More Information of Google's Cloud Anchors, and More QuestionsAbout a 3 min. read
In a post earlier this week I outlined some concerns I had about Google’s Cloud Anchors, specifically about what kind of data they were collecting, and what they were doing with it.
Tim Field pointed me at more information on how cloud anchors workI’m not sure if I just I missed this page, or if it wasn’t there when I first looked. , which fills in some gaps but still leaves questions. The page confirms that they are uploading relatively dense visual mapping data and converting it to a common data format:
When you host an anchor, ARCore sends relevant visual mapping data from a user’s environment to Google servers.
Once this data is uploaded, it is processed into a sparse point map, similar to an ARCore point cloud.
And the page also answers some of my questions about what data about the space is sent back to clients resolving the anchors (none), and that the raw data is only kept for a short amount of time.
In a section on “Data Storage and access limitations”, we see:
- Raw visual mapping data uploaded to the cloud when hosting an anchor is discarded after seven days.
- Anchors are resolved on the server side against the stored sparse point map.
- The sparse point map can be used for cloud anchor resolution requests for one day after it is generated.
- Previously uploaded mapping data is never sent to a user’s device.
- It is not possible to determine a user’s geographic location or to reconstruct any images or the user’s physical environment from the sparse point map.
- Visual feature descriptions from a request to resolve an anchor are never stored.
On the surface, this looks promising, but the devil is in the details, and with companies like Google (who make their living aggregating and processing data), it’s not clear that these guarantees are really as rosy as they might appear. Tim raised some concerns in a few tweets
Reading #ARCore Cloud Anchor docs, Google not candid about use of data:— Tim Field (@nobbis) May 10, 2018
"Raw data deleted after 7 days"
... how about aggregate derived data?
"Impossible to reconstruct images from sparse point map"
... isn't 50KB feature vector -> RGB image easy problem for deep learning?

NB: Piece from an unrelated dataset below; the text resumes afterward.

Within ML-r2SCAN meta-GGA, KBi2TaO6 in P63/mmc is found to have a hole eff. mass of 1.98 m_0.
monoclinic K₂S₂O₅ in P2₁/m was studied in ML-r²SCAN, without spin-orbit coupling, averaged at 300 K, over all directions, where its direction-averaged hole mass equals 6.5 m_0.
Within ML-r2SCAN meta-GGA, Li7NbO6 in R3 is found to have a hole eff. mass of 2.90 m_0.
trigonal RbLiBiF₆ in P3̄1c was studied in ML-r2SCAN meta-GGA, where its hole eff. mass equals 16.8 m_0.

If Google meant these as privacy guarantees, they would most certainly be presented that way; as a company, Google is quite aware of privacy (as their GDPR-related emails over the past week show). Beyond that, there is a more fundamental question here: the limitations expressed above are not presented as guarantees, but limitations developers should be aware of. And, that means they could change at any time.
Accepting the way data is used in the current implementation as anything more may come back to bite developers at any time in the future: once there is enough critical mass around this service (assuming it gets adopted), there’s no reason Google couldn’t change how the data is used.
So, before I’m willing to use this service, I’d like to see Google make some more explicite guarantees about how the data will be used, not just now but in the future. They could easily do this. Will they?